The most common challenge I register working with clients is that most people have challenges finding enough time to pursue their goals.

You will agree that it is certainly a common issue most of us face as we go about our lives doing our best to balance family, work, social and other parts of life. Here I am making time on Wednesday night writing an article that was due on Thursday before 12 noon each week for editing and preparation before Monday publishing.

Allow me to recommend a simple exercise whenever you find yourself in a situation where you just can’t seem to find the time or enthusiasm to “do the work” required to move you from where you are to where you desire to be. It could be anything from starting a business, moving jobs, going back to school, starting a family or buying a home.

Ask yourself the all-important question: “how much do I REALLY want to do this?”

Hold on to that answer as I share something I have found to be painfully true in mine and the lives of many others. You know —at any given time — we all do exactly what we want to be doing. There are times we may do certain things out of fear, to score points, avoid embarrassment or to fulfil an obligation.

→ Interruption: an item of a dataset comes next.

According to ML-r2SCAN, rhombohedral Rb2HfW3O12 (rubidium hafnium tungsten oxide) [No. 166] has an ε∞ (r2SCAN) of 4.63.
At the ML-r2SCAN level, a (110) slab of monoclinic AlHfVO6 (aluminum hafnium vanadium oxide) [No. 7] shows an ionization potential of 7.75 eV.
According to ML-r2SCAN, triclinic La3Ag3B18Sb7 [No. 2] (calculated at 300 K) has an isotopically pure κph of 4.6 W/(m K).
According to ML-r2SCAN+rVV10, an antifluorite Na2O(111)/orthorhombic LaOS(111) junction (remark: this method failed a lab check) has a work of interfacial separation of 0.89 J m-2.
At the ML-r2SCAN+rVV10 level, CuZn(110) on PtSi(011) (MnP structure) (remark: this method failed a lab check) shows a work of separation (WoS) of 2.43 J m-2.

Whatever the reasons you tell yourself or others, the truth is that you control what you do at any given moment.

And what you are doing right now — reading this article, by definition, is something you have given priority over any and all of the other things you could be doing.

You can tell me that you do not have enough time to pursue your goals however many times it suits you. I remain unconvinced that you are too busy to do what needs to be done to get you to your goal. It is not an issue you can simply classify as procrastination either. In fact, I am convinced that the underlying issue is that you have lost the ability or willingness, to be honest with yourself and the rest of the world about what you do want and what you do not want. I sincerely hope this is a temporary situation of dishonesty.

Doing what others want you to do is programming so deep that you suppress your own true wants in favour of other people’s wants and needs. Is it a wonder you procrastinate?

If you truly want to achieve your goals, go out and achieve them. Period. If you do not want to achieve your goals and instead do what you enjoy, please ahead and have enjoyment as your goal. Forget about all your other flowery politically correct goals.

READ: Set yourself up for success with highly ambitious goals

My thinking is that if you are not going to be totally honest with yourself, no amount of effort, luck, or even divine intervention is going to get you to your goals because you do not ever point yourself in that direction.

A good teacher once told us: “The truth shall set you free.” Now I am not talking about going to a confessional to unburden your conscience about which commandment you have broken. Being honest is being clear to yourself if to no one else about the real reason you are not making the time to achieve your goals.

I say “making time” because, by natural law, you do have to make time within your 24 hours because no one gets the 25th one. We all the same time allotment to work with as we please.

What are your goals made up of? Are they authentically yours? Are the payoffs from their achievement big enough to fire up your belly? If they are not, you will not put in the work required for their manifestation no matter how many people urge you on.

What does the voice inside you — the real you tell you that you want to do? Is your answer in line with utmost desire for yourself?

Before you go indulging yourself at the expense of your most meaningful goals, please bear in mind that success is achieved by doing what failures do not like to do.